Document processor outputs follow standardized formats based on the processor type. Understanding these formats is essential when working with evaluation sets, webhooks, and API responses.

Extraction output type

Type definition

type ExtractionOutput = {
  [fieldName: string]: ExtractionFieldResult;
}

type ExtractionFieldResult = {
  id: string;
  type: "string" | "number" | "currency" | "boolean" | "date" | 
        "enum" | "array" | "object" | "signature";
  value: string | number | Currency | boolean | Date | 
         ExtractionValueArray | ExtractionValueObject | Signature | null;

  /* The following fields are included in outputs, but not required for creating an evaluation set item */
  
  /* Includes the field schema of nested fields (e.g. array fields, object fields, signature fields etc) */
  schema: ExtractionFieldSchemaValue[];

  /* Insights the reasoning and other insights outputs of the model (when reasoning is enabled) */
  insights: Insight[];

  /* References for the extracted field, always includes the page number for all fields, and might include bounding boxes and citations when available. */
  references: ExtractionFieldResultReference[];

  /* The enum options for enum fields, only set when type=enum */
  enum: EnumOption[];
}

type Currency = {
  amount: number;
  iso_4217_currency_code: string;
}

type Signature = {
  printed_name: string;
  signature_date: string;
  is_signed: boolean;
  title_or_role: string;
}

type EnumOption = {
  value: string; // The enum value (e.g. "ANNUAL", "MONTHLY", etc.)
  description: string; // The description of the enum value
}

type ExtractionValueArray = Array<ExtractionValueObject>;
type ExtractionValueObject = Record<string, any>;

References

type ExtractionFieldResultReference = {
  /* The field id.
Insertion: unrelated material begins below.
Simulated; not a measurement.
{"formula": "Li3Cu2PtO6", "space_group": "C2/m", "property": "relaxed structure and formation energy", "method": {"name": "r²SCAN", "program": "dft", "known_error": "On oxides and halides in our tests, it missed measured formation enthalpies by 0.07 eV per atom and volumes by 1% on average. Its competing phases and elements may have used any of our builds. Put on one zero, their energies agreed within 0.13 meV per atom in nine of ten, but about one magnetic run in fifty ended in another state."}, "notes": ["A learned potential took the relaxation's first steps, and DFT finished it. No distortion of lower symmetry was looked for, except any that an order of spins or orbitals brings, so the crystal may be unstable against one.", "The values with spin–orbit coupling rest on a further run, with no atom moved and the spins started along c. All the others leave it out.", "The hull is built from a list of measured and predicted phases of these elements, in the same method. Most of those were relaxed by a learned potential and then loosely by DFT, which in a few left the potential's cell as it was.", "In our tests the cohesive energies of 22 transition metals missed by 0.4 eV per atom on average, and a compound carries its elements' errors in proportion.", "The states at the Fermi level are averaged over about 0.1 eV.", "A label such as Li1 counts that element's sites, in the structure's order.", "The formation energy is relative to bcc Li, fcc Cu, fcc Pt and O₂ molecules.", "Our list of phases has no other structure of this formula, so none was compared.", "r²SCAN binds monovalent Cu in oxides too weakly against divalent Cu and the metal, by about 0.1 eV for each Cu atom in our test against measurement. So it makes Cu₂O unstable against CuO and Cu, though the real one is stable.", "Without a U, r²SCAN can turn an insulating oxide or halide with moments into a metal.", "r²SCAN can give a metal moments that are too large, or that the real one lacks, and can choose the wrong order."], "caution": "Some of these results are doubtful; see the notes after them.", "values": {"formation_energy_eV_per_atom": -1.261, "energy_above_hull_meV_per_atom": 42, "cohesive_energy_eV_per_atom": 4.2, "band_gap_eV": 0.0, "states_at_fermi_level_per_eV_per_atom": 0.35, "unenhanced_sommerfeld_coefficient_mJ_per_K2_per_mol_of_atoms": 0.82, "density_g_per_cm3": 6.65, "volume_Å3_per_atom": 9.14, "magnetic_order": "ferromagnetic", "kind_of_order_is_decided_in_this_method": false, "net_moment_μB_per_formula_unit": 3.0, "formation_energy_with_spin_orbit_eV_per_atom": -1.268, "band_gap_with_spin_orbit_eV": 0.0, "states_at_fermi_level_with_spin_orbit_per_eV_per_atom": 0.35, "dimensions_of_bonding": 3, "is_polar": false, "nearest_neighbours_Å": {"Cu–O": 2.0, "Pt–O": 2.01, "Li–O": 2.08}, "neighbours": {"Li1": "6 O (4 at 2.12 and 2 at 2.27 Å) [LiO₆ octahedron]", "Li2": "6 O (2 at 2.08, 2 at 2.13 and 2 at 2.17 Å) [LiO₆ octahedron, angles 85 to 95°]", "Cu": "6 O (4 at 2.00 and 2 at 2.17 Å) [CuO₆ octahedron, angles 84 to 96°]", "Pt": "6 O (4 at 2.01 and 2 at 2.03 Å) [PtO₆ octahedron, angles 86 to 94°]", "O1": "2 Cu at 2.00 Å, 1 Pt at 2.03 Å and 3 Li (2 at 2.17 and 1 at 2.27 Å)", "O2": "2 Cu at 2.00 and 2.17 Å, 1 Pt at 2.01 Å and 3 Li (1 at 2.08, 1 at 2.12 and 1 at 2.13 Å)"}, "shortest_distances_of_other_pairs_Å": {"Li–Li": 2.88, "Li–Pt": 2.91, "Li–Cu": 2.91, "Cu–Pt": 2.93, "Cu–Cu": 2.93}, "lowest_mixture_of_other_formulas": [{"formula": "Li2PtO3", "space_group": "C2", "share_of_atoms": 0.5, "formation_energy_eV_per_atom": -1.495, "structure_is_from": "the Materials Project"}, {"formula": "LiCuO2", "space_group": "P2_1/c", "share_of_atoms": 0.333, "formation_energy_eV_per_atom": -1.28, "structure_is_from": "OQMD"}, {"formula": "CuO", "space_group": "C2/c", "share_of_atoms": 0.167, "formation_energy_eV_per_atom": -0.771, "structure_is_from": "the Materials Project"}], "energy_above_that_mixture_meV_per_atom": 42}, "structure": {"cell": {"a": 5.242, "b": 8.793, "c": 5.126, "beta": 111.84}, "sites": [["Li", "2a", 0, 0, 0], ["Li", "4g", 0, 0.3275, 0], ["Cu", "4h", 0, 0.1667, 0.5], ["Pt", "2d", 0, 0.5, 0.5], ["O", "4i", 0.248, 0, 0.719], ["O", "8j", 0.234, 0.3329, 0.7377]], "relaxed_in": "r²SCAN", "before_relaxation": {"source": "a calculated one from the Alexandria database", "space_group": "C2/m", "cell": {"a": 5.317, "b": 8.962, "c": 5.169, "beta": 111.67}, "sites": [["Li", "2a", 0, 0, 0], ["Li", "4g", 0, 0.3275, 0], ["Cu", "4h", 0, 0.1671, 0.5], ["Pt", "2d", 0, 0.5, 0.5], ["O", "4i", 0.2491, 0, 0.7194], ["O", "8j", 0.2341, 0.3342, 0.7379]]}}, "notes_on_the_results": {"notes": ["Through its 6 O, each Li shares edges with 6 Li, 4 Cu and 2 Pt, and corners with 4 Cu and 2 Pt. Through its 6 O, Cu shares edges with 6 Li, 3 Cu and 3 Pt, and corners with 6 Li. Through its 6 O, Pt shares edges with 6 Li and 6 Cu, and corners with 6 Li.", "The magnetic order is undecided, since the lowest states are too close to rank with confidence."]}, "run_times": {"relaxation_and_ground_state": ["The learned potential PET-MAD, first guess at the structure, which DFT may not use (12 atoms): 15 s on 4 vCPUs (AMD EPYC).", "r²SCAN single point, 2 runs (12 atoms): 11 s (256 k-points, light settings) and 15 s (84 k-points, spin-polarised) on 4 vCPUs (Intel Xeon).", "r²SCAN single point, 18 runs (spin-polarised): from 4 s (12 atoms, 294 k-points, light settings) to 40 s (48 atoms, 64 k-points, light settings) on 16 vCPUs, summing to 4.7 min.", "r²SCAN relaxation, 2 runs (spin-polarised): 43 s (24 atoms, 384 k-points, 5 steps) and 47 s (12 atoms, 392 k-points, 9 steps) on 16 vCPUs (Intel Xeon).", "r²SCAN single point with band energies, 3 runs (12 atoms, 768 k-points, spin-polarised): from 17 s (bands at 631 k-points) to 42 s (bands at 34 k-points) on 16 vCPUs, summing to 86 s.", "r²SCAN single point with density of states (12 atoms, 180 k-points, 1,440-point k-mesh for the density of states, spin-polarised): 14 s on 16 vCPUs (Intel Xeon).", "r²SCAN+SOC single point with density of states (12 atoms, 180 k-points, 1,440-point k-mesh for the density of states): 28 s on 16 vCPUs (AMD EPYC).", "Together these used 2.3 vCPU-hours."]}}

When nested for arrays, this is the index of the row number */
  id: string;
  /* The field name */
  fieldName: string;
  /* The page number (starting at 1) that this bounding box is from */
  page: number;
  /**
   * Array of bounding box references for this field.
   * There can be multiple is the extraction result was drawn from multiple distinct sources on the page.
   */
  boundingBoxes: BoundingBox[];
};

/* See the Bounding boxes guide for information on how to use/interpret this data */
type BoundingBox = {
  /* The left most position of the bounding box */
  left: number;
  /* The top most position of the bounding box */
  top: number;
  /* The right most position of the bounding box */
  right: number;
  /* The bottom most position of the bounding box */
  bottom: number;
};

Examples

Basic Field Types

{
  "invoice_number": {
    "id": "field_123",
    "type": "string",
    "value": "INV-2024-001"
  },
  "amount_due": {
    "id": "field_456",
    "type": "currency",
    "value": {
      "amount": 1250.50,
      "iso_4217_currency_code": "USD"
    }
  }
}

Nested Structures

{
  "line_items": {
    "id": "field_789",
    "type": "array",
    "value": [
      {
        "item": "Widget A",
        "quantity": 5,
        "price": {
          "amount": 10.00,
          "iso_4217_currency_code": "USD"
        }
      },
      {
        "item": "Widget B",
        "quantity": 2,
        "price": {
          "amount": 15.00,
          "iso_4217_currency_code": "USD"
        }
      }
    ]
  },
  "signature_block": {
    "id": "field_101",
    "type": "signature",
    "value": {
      "printed_name": "John Smith",
      "signature_date": "2024-03-15",
      "is_signed": true,
      "title_or_role": "Purchasing Manager"
    }
  }
}

Classification Output Type

Type Definition

type ClassificationOutput = {
  id: string;
  type: string;
}

Example

{
  "id": "classification_123",
  "type": "INVOICE"
}

Splitter Output Type

Type Definition

type SplitterOutput = {
  classificationId: string; // The id of the classification type (set in the processor config)
  type: string; // The type of the split document (set in the processor config), corresponds to the classificationId.
  startPage: number; // The start page of the split document
  endPage: number; // The end page of the split document

  // Fields included in outputs, but not required for creating an evaluation set item
  identifier?: string; // Identifier for the split document (e.g. invoice number)
  observation?: string; // Explanation of the results
}

Example

{
  "classificationId": "invoice",
  "type": "invoice",
  "startPage": 1,
  "endPage": 3
}

Shared Types

Certain types are shared across different processor outputs. These provide additional context and information about the processor’s decisions.

Type Definition

type Insight = {
  type: "reasoning";  // Currently only reasoning is supported
  content: string;    // The explanation or reasoning provided by the model
}

Example

{
  "insights": [
    {
      "type": "reasoning",
      "content": "This was classified as an invoice because it contains standard invoice elements including an invoice number, billing details, and itemized charges."
    }
  ]
}

Insights can appear in both Extraction and Classification outputs to provide transparency into the model’s decision-making process. They are particularly useful when debugging or validating processor results.